Exercise: According to the linktrace package metadata below, which version of Python does the package require?

Provided text:
Metadata-Version: 2.4
Name: linktrace
Version: 0.1.2
Summary: Async web crawler with rate limiting, robots.txt support, and broken link tracking
License-File: LICENSE
Requires-Python: >=3.12
Requires-Dist: aiofiles>=23.0
Requires-Dist: aiohttp>=3.10
Requires-Dist: lxml>=5.0
Requires-Dist: tenacity>=8.2.3
Requires-Dist: tldextract>=5.0
Provides-Extra: pandas
Requires-Dist: pandas>=2.0; extra == 'pandas'
Provides-Extra: polars
Requires-Dist: polars>=1.0; extra == 'polars'
Provides-Extra: pyarrow
Requires-Dist: pyarrow>=14.0; extra == 'pyarrow'
Provides-Extra: serializers
Requires-Dist: pandas>=2.0; extra == 'serializers'
Requires-Dist: polars>=1.0; extra == 'serializers'
Requires-Dist: pyarrow>=14.0; extra == 'serializers'
Description-Content-Type: text/markdown

# linktrace

Lightweight async web crawler for link analysis and HTML document processing.

**Perfect for:** Site structure analysis, link tracking, concurrent page fetching, HTML document transformation.

**Not:** A replacement for Scrapy. Use this when you need simple, focused crawling with automatic link classification and clean document models.

Source information:
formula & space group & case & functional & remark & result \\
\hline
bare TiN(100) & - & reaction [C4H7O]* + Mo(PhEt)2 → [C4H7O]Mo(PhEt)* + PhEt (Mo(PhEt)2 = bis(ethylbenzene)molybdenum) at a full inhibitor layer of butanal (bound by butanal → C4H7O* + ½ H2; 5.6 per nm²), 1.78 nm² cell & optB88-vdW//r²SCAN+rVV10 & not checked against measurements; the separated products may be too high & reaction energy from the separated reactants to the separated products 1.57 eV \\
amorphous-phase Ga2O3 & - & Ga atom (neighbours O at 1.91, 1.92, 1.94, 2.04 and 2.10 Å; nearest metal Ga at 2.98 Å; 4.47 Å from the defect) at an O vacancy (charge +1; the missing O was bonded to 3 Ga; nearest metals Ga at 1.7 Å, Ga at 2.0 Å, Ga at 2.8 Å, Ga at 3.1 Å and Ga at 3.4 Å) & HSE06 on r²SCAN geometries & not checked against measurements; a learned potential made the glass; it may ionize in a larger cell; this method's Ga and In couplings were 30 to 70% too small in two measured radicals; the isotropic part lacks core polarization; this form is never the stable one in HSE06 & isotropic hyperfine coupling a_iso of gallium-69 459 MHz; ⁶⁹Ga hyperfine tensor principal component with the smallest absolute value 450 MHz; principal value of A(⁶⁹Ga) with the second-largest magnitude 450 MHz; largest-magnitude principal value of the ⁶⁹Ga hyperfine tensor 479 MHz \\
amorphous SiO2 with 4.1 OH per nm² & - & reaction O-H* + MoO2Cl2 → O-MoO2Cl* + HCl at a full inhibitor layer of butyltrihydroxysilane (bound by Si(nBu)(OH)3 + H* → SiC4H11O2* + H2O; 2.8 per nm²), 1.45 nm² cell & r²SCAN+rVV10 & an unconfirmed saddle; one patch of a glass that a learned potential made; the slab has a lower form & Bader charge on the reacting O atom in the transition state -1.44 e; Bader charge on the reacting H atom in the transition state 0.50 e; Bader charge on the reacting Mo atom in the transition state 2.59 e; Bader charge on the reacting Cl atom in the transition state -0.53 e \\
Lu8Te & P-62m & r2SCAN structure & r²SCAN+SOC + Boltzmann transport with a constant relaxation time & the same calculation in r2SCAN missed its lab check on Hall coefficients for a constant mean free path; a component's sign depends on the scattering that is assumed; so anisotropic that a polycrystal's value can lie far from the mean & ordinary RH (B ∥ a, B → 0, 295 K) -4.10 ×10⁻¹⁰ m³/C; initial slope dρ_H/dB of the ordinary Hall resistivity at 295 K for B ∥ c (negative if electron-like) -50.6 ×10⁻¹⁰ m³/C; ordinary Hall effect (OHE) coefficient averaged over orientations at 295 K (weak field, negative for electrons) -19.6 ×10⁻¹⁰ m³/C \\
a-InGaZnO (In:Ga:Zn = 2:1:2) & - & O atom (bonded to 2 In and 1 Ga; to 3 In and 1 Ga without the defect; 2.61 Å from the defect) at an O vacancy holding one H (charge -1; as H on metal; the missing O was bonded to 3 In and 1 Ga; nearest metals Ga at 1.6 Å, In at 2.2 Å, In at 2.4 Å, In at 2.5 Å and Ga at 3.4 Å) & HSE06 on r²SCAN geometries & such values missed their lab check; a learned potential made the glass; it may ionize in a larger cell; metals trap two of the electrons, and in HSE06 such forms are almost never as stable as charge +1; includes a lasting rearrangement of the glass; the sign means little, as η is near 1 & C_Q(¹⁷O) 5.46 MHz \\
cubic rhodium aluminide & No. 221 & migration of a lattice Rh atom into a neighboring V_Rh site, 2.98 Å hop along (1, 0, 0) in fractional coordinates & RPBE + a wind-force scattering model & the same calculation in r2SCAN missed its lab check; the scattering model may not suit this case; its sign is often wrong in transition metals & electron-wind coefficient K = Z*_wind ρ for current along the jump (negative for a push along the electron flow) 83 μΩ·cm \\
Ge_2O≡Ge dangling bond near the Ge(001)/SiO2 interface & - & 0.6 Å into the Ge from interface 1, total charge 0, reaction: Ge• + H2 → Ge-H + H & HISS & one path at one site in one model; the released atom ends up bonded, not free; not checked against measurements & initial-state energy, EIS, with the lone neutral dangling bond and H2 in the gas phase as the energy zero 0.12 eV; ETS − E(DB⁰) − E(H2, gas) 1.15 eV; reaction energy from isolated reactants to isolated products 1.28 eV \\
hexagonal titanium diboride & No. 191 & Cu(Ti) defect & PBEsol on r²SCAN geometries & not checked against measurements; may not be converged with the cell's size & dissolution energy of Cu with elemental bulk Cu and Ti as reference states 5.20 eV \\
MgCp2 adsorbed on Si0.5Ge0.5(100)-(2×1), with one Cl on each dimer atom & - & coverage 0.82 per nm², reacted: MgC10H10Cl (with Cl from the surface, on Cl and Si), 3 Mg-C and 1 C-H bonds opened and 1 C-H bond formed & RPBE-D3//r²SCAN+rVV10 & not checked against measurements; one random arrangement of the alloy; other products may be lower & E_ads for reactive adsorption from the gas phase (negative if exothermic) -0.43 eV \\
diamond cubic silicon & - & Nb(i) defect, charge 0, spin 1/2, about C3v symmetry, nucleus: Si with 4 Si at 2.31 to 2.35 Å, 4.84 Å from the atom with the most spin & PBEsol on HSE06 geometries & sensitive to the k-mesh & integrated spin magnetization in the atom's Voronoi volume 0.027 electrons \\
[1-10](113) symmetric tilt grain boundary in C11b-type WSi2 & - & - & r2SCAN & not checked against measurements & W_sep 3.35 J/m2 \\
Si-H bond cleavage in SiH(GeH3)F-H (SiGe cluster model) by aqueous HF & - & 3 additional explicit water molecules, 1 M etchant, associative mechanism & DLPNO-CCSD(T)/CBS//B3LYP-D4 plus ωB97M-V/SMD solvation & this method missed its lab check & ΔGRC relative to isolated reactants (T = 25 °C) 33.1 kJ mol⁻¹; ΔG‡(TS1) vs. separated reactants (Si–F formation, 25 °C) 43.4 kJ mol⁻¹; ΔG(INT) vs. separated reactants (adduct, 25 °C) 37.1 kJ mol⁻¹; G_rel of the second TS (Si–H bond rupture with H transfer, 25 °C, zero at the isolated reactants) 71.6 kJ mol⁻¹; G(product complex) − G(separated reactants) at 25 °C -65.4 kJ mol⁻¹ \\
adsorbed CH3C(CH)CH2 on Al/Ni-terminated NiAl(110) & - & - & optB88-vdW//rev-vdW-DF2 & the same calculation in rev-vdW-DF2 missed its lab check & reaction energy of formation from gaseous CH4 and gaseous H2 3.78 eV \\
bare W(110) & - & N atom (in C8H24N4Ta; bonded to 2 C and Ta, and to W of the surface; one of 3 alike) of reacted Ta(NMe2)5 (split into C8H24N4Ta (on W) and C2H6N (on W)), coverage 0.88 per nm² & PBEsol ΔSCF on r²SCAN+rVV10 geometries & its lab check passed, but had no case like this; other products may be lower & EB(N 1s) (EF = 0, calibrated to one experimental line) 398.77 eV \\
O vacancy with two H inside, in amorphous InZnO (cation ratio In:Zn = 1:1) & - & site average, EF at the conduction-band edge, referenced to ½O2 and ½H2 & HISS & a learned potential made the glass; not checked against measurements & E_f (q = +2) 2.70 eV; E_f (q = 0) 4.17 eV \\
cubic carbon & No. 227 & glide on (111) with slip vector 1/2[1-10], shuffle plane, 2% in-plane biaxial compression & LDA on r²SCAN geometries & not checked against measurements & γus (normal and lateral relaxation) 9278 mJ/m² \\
* * *
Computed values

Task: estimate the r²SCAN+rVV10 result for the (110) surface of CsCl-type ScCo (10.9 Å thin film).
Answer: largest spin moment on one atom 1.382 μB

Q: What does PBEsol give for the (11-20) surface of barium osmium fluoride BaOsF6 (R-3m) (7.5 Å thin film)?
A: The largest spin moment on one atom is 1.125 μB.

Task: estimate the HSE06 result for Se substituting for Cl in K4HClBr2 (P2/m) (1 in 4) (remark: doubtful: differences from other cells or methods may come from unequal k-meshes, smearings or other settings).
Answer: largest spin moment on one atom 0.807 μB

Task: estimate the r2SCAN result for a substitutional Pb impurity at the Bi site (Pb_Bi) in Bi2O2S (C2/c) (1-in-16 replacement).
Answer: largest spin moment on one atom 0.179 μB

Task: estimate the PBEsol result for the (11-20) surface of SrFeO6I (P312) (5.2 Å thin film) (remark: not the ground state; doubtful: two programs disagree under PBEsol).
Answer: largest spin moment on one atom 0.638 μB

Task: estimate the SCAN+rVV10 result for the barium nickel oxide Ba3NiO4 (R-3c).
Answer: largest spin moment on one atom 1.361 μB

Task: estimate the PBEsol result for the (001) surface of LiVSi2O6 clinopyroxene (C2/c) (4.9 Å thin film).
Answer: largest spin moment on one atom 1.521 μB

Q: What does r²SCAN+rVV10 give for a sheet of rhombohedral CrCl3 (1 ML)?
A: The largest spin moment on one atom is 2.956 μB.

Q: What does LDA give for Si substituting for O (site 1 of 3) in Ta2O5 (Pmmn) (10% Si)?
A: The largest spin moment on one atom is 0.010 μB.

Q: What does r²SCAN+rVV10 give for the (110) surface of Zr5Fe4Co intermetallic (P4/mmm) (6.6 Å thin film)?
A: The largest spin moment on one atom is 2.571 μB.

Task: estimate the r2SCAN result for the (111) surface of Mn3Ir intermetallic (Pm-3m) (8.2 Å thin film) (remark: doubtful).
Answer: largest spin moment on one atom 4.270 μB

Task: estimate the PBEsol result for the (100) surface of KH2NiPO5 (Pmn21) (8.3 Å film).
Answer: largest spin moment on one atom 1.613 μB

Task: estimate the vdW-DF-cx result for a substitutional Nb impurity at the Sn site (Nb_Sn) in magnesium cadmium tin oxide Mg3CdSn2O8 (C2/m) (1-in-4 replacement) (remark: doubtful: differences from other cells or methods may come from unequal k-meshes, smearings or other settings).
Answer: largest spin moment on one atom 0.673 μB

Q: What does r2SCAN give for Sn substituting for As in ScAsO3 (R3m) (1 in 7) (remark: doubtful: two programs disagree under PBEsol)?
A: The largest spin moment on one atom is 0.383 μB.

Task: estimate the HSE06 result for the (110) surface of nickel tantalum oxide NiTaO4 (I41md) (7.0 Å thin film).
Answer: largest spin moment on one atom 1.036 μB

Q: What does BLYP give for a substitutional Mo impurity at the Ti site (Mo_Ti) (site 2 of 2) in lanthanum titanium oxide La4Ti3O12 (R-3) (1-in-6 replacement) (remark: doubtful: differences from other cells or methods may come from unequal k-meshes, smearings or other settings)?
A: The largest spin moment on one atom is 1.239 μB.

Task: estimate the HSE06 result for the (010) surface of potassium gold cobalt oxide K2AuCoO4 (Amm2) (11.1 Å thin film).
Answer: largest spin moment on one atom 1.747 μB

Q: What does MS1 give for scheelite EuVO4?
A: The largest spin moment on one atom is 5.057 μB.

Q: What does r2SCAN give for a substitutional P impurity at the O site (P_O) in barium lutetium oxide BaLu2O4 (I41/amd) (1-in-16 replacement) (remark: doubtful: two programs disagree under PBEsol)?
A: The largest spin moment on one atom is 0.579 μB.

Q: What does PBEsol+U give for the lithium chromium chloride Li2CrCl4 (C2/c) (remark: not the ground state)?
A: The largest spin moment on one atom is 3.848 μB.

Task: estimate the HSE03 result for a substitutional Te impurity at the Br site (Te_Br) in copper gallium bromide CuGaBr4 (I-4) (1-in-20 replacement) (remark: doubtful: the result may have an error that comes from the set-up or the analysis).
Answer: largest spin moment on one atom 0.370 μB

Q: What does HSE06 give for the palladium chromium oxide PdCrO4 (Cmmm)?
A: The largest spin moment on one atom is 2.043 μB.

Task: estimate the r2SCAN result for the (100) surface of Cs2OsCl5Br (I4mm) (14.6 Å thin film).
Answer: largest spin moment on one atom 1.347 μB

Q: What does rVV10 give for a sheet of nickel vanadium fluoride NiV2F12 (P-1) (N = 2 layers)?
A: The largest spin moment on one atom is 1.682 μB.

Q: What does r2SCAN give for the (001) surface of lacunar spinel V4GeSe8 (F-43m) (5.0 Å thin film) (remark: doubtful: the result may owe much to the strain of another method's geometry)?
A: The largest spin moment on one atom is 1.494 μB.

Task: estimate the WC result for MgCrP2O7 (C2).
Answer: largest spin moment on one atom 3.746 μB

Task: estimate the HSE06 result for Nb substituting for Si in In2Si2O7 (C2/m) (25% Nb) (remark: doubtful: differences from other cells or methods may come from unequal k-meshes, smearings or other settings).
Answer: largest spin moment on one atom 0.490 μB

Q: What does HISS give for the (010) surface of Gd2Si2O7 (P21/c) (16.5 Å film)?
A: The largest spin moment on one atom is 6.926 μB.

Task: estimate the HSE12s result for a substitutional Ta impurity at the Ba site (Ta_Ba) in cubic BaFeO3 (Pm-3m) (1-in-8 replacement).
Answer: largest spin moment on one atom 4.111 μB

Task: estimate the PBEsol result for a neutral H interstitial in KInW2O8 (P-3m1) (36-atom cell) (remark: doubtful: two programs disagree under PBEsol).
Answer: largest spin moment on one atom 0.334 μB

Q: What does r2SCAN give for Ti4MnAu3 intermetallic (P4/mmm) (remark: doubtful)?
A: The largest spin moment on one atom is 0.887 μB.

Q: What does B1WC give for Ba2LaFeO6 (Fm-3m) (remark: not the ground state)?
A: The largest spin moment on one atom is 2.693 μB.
==
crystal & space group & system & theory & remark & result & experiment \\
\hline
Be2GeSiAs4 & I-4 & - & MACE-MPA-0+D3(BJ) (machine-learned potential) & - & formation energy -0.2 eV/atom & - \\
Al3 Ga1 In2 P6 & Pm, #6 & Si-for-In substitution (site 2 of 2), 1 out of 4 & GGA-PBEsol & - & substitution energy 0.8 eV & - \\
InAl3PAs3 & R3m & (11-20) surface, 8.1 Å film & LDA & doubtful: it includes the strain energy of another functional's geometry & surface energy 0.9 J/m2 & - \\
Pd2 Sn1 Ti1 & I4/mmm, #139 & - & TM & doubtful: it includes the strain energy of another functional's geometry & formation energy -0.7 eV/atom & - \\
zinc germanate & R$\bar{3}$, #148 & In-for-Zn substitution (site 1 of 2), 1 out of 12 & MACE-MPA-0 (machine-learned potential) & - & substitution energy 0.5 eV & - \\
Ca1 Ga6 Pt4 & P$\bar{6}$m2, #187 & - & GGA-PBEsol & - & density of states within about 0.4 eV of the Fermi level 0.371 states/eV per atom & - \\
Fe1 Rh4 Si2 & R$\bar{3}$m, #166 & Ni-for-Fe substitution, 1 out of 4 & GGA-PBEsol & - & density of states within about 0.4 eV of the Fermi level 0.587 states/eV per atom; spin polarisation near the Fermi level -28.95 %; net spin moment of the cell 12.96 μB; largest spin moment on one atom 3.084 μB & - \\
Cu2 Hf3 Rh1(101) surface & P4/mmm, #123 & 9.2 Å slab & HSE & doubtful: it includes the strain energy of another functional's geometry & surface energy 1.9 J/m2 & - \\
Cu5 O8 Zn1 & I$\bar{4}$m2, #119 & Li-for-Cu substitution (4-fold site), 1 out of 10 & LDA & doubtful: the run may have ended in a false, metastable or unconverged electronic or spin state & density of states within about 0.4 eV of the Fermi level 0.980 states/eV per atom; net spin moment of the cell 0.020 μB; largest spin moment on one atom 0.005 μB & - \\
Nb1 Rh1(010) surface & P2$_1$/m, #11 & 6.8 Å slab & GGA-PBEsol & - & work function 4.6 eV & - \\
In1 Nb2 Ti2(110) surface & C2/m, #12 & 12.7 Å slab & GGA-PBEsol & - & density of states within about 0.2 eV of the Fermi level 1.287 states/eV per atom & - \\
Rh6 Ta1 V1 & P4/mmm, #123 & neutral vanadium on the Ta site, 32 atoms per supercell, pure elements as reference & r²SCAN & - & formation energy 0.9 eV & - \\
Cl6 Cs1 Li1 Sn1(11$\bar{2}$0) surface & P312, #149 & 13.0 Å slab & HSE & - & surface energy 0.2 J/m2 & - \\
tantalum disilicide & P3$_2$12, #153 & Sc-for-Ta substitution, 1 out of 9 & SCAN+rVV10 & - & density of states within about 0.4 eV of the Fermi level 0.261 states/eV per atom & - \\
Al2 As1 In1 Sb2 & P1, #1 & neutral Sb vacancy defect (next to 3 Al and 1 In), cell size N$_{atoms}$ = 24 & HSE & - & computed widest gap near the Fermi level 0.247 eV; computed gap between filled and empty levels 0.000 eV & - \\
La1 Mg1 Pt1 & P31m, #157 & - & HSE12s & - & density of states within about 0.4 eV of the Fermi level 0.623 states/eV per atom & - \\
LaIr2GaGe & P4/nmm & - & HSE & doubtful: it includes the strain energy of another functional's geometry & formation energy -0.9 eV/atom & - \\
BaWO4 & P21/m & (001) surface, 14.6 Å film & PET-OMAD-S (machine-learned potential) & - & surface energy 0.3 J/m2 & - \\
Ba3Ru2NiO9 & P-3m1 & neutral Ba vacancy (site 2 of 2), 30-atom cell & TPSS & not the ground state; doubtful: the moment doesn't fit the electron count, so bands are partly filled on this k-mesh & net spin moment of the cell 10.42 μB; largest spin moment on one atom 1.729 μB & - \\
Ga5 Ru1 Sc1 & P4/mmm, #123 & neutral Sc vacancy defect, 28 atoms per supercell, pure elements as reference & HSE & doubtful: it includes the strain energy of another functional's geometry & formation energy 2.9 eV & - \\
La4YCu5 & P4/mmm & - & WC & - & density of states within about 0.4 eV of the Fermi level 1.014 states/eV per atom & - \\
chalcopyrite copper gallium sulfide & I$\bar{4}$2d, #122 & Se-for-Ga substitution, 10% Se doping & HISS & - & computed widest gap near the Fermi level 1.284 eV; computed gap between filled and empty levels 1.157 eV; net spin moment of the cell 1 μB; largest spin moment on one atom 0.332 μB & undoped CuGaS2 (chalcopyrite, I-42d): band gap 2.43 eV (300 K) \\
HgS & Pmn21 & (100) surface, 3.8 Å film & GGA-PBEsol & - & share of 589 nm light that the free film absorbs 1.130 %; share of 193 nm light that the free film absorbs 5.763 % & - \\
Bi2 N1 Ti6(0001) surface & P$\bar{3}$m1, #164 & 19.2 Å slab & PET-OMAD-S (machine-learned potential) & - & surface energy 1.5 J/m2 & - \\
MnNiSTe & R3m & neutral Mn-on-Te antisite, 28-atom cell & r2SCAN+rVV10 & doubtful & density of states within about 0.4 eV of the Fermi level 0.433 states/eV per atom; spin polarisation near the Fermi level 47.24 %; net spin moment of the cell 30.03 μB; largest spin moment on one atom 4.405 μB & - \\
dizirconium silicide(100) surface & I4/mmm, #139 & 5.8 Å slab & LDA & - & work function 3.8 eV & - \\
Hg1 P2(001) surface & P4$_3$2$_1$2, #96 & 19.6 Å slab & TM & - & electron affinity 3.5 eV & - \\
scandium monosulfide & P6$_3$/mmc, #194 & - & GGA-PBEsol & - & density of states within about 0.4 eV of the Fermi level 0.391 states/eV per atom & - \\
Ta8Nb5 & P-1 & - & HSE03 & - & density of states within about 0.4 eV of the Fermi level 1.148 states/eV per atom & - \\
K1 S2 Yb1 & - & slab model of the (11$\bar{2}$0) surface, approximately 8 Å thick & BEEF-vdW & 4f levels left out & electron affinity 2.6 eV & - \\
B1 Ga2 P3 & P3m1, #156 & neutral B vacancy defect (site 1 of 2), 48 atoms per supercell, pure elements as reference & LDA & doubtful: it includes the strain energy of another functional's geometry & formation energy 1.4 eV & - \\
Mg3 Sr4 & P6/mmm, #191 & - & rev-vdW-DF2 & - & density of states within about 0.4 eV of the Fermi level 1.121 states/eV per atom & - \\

Output of the exercise: Python 3.12 or later (>=3.12).